Friday, September 4, 2020

BATMAN: "THE CONTAMINATED COWL” (1967)



PHENOMENALITY: *marvelous*
MYTHICITY: *fair*
FRYEAN MYTHOS: *adventure*
CAMPBELLIAN FUNCTIONS: *psychological, sociological*



The second and last outing for the Mad Hatter—once again scripted by Charles Hoffman and played by David Wayne—attempts to portray a motif-crazy villain putting his modus operandi on hold. Early in the story, the Hatter tells his female companion that he’s concerned less with stealing rare hats—as his comic-book predecessor did—than with using hats to steal.

Nevertheless, “Cowl” has a minor distinction, for it’s most probably the last episode to borrow anything from a comic-book original. “The 13th Hat” derived most of its elements from a 1956 comics-story, but did not use one incident in which Batman’s cowl was temporarily contaminated by radiation. Hoffman clearly remembered this tidbit and worked it into “Cowl,” in part because Hatter still wants to collect Batman’s headpiece—and for the same motive as in the earlier tale; to signify Batman’s defeat and death.

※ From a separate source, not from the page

Properties predicted by machine learning (not calculations).

[ML-r²SCAN with HSE06's shift] As2S15Se83 glass (remark: a learned potential made the glass; this method failed a lab check): predicted Tauc gap = 1.5 eV
[ML-DFT-r2SCAN] largely disordered Mn gate on a-ZrO2, interfacial oxygen 2 nm⁻² (remark: a learned potential made the glass; this method failed a lab check): effective work function = 4.2 eV
[ML-r²SCAN+rVV10] GaGe3As4 (space group P4212) (remark: without LO-TO splitting): highest zone-center phonon frequency = 281 cm-1
[ML-r²SCAN with hybrid band edges] a-Ti0.7Si0.3O1.22N0.52/InAlAs2 (remark: a learned potential made the glass; this method failed a lab check): electron barrier = 0.5 eV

In a sense, the Hatter gets his wish, at least for a few days. He pulls a hat-based crime that lures the crusaders to make the scene, and then zaps Batman’s cowl with a radioactive spray, which turns the material pink. Batman staves off radiation poisoning with the usual Bat-paraphernalia, but he can’t change his colorful headgear because Alfred has all the other cowls in the wash. (Later, when Hoffman needs Batman to have a normal blue cowl available, this detail is forgotten.) Hatter next lures the duo to a laboratory, hoping to lift the irradiated cowl and finish off Batman and Robin. Despite being prepared for the villain’s dirty dealing, Batman and Robin get trapped into a radiation chamber and get turned into costumed skeletons:

Or rather, that’s what the crusaders decide to let the world think. Ostensibly the goal is to lure the villain into a false sense of security. Since Hatter’s score is not any more momentous than that of any other guest villain, one might suspect Batman and Robin of fishing for compliments. The Commissioner, Aunt Harriet, and the rest of the world goes into prolonged fits of mourning, and tributes to the fallen heroes appear everywhere, even in Soviet Russia. Though Batman and Robin remain absent, Bruce and Dick return to Wayne Manor, and in the episode’s best scene, Bruce attempts to allay Aunt Harriet’s grief by claiming that he thinks the crimefighters are yet alive.


After all this hue and cry, the ensuing revelation of the Mad Hatter’s plot and the big concluding fight-scene prove something of a letdown. David Wayne again plays the Hatter with gusto, and when his henchmen make an incautious comparison between him and other Gotham villains like Joker and Penguin, he refers to his peers as “phonies.” Given the Hatter’s turn-of-the-century attire, perhaps he thinks of himself as embodying a standard of villainy that other criminals cannot measure up to.